The physical implications of the daily grind and our predictable responses, figure very little in Johnson's work. Metaphysical concerns dominate here, and while, superficially, his work may be compared to other neo-conceptualists such as Mona Hatoum, Ceal Floyer, Cornelia Parker, or James Turrell, in the final analysis, his work is more intimate, more engaging, more poignant, he introduces the element of commonality into his work through the use of everyday objects and materials in unorthodox contexts. Johnson replaces that old ontological chestnut "Why is there something rather than nothing?" with visions - albeit momentary - of a nothingness which, around its periphery, allows somethingness to exist.
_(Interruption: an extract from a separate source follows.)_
r2SCAN gives F4NbOTl (C2) a cell volume per atom of 20.6 Å³/atom.

DD-r2SCANH predicts that As at the W position (site 2 of 2) in monoclinic tungsten trioxide (P2_1/c) (substituted fraction x = 1/8) (remark: doubtful) has a cell spin magnetic moment of 0.500 Bohr magnetons and a largest atomic spin magnetic moment of 0.101 Bohr magnetons.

The metaphysical is currently very much out of fashion; however, contemporary practitioners such as Ceal Floyer, Susan Hiller, Mariko Mori, Tony Oursler and Bill Viola all make metaphysical references in their work. Furthermore, the metaphysical, or rather a post-romantic re-invention of the meta-physical should be seen as a foil to the ubiquity of the post-industrial, supra-physical, best exemplified by those silent, invisible yet all pervasive radio-frequency emanations that drive the IT revolution. If we can get it instantly by the press of a button, if we can access not only more, but access it faster, than our neighbour then it has cred. If it requires an aggregation of knowledge, contemplation and a leap of faith, it sinks without trace, there is , however, an increasing band of artists keeping the meta-physical alive, and David Johnson is firmly amongst their number.

In his book, The Space of Literature, The French philosopher, Maurice Blanchot, in referring to Rilke's Duino Elegies, asks the question "What exactly is this interiority of the exterior, this extension within us where 'the infinite penetrates so intimately that it is as though the shining stars rested lightly in his breast'? Can we truly accede to this space?" This is, of course a leading and somewhat self-reflexive question, but one which David Johnson incisively perpetuates and illuminates within his penetrating and enigmatic corpus of work. If we instinctively feel ourselves as being interior within an exterior world, how can we come to know that exterior world without being a part of it, we are in the world as much as the world is in us as much as we are in the world, it is this fascinating, subtle and fluctuating interface that Johnson's work persistently explores and tests. In that Gestalt switch where in an instant we move from one polarised perception of an object to its polar opposite, our faith in the veracity of perception is shaken - in Johnson's cocktail of illusory works, that faith is shaken and stirred.